Zimbabwe's Prosecutor General Johannes Tomana (R) arrives escorted by policemen at the Harare Magistrates court, Feb. 2, 2016.

Zimbabwe's Prosecutor General Johannes Tomana (R) arrives escorted by policemen at the Harare Magistrates court, Feb. 2, 2016.

Zimbabwe High Court judge Lavendar Makoni has paved the way for the possible suspension pending dismissal of Prosecutor General Johannes Tomana.

Justice Makoni dismissed a request by Tomana that a retired judge or foreign judge preside over his case.

Tomana is facing charges of criminal abuse of office or alternatively defeating the course of justice after he allegedly authorized the release of Solomon Makumbe and Silas Pfupa, who are accused of plotting to allegedly bomb the first family business concern Alpha and Omega and President Robert Mugabe’s rural home in Zvimba communal lands, Mashonaland West.

Last year, the Supreme Court also ruled that Tomana was in contempt of court after he defied court orders to issue certificates for the private prosecution of ruling Zanu-PF Bikita West legislator Munyaradzi Kereke and Telecel shareholder Jane Mutasa.

Kereke was accused of allegedly raping an 11-year-old relative, while Mutasa was facing charges of swindling the company of airtime recharge cards worth millions of dollars.

The Judicial Service Commission (JSC) says Tomana is not a "fit and proper person" to continue in the esteemed office of the prosecutor-general in the wake of defying court orders from the superior courts.
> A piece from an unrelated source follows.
At the ML-DFT-r2SCAN level, C$_{14}$H$_{11}$NO$_4$ in C2/c shows a vibrational free energy (298 K) of 189 meV/atom.
According to ML-r²SCAN+rVV10, NaI$_2$ in I4/mmm has a vibrational free energy (298 K) of -82 meV/atom.
At the ML-DFT-r2SCAN level, GaNbSe$_4$ in I4$_1$md shows a vibrational free energy (298 K) of -32 meV/atom.
According to ML-DFT-r2SCAN, Na$_4$SnSi$_2$O$_7$ in P$\bar{1}$ has a vibrational free energy (298 K) of 40 meV/atom.
At the ML-r²SCAN+rVV10 level, Ca$_9$Be$_3$In$_6$P$_{14}$ in Iba2 shows a vibrational free energy (298 K) of -3 meV/atom.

Tomana, in his urgent chamber application at the High Court, had argued that his post was at par with that of Chief Justice Chidyausiku and that the JSC had no powers to institute proceedings leading to his possible removal from office. But his request was dismissed.

Constitutional law expert Professor Lovemore Madhuku, president of the opposition National Constitutional Assembly, told VOA that Justice Makoni’s ruling is sound as it would be unconstitutional to allow foreign judges to preside over Tomana's case.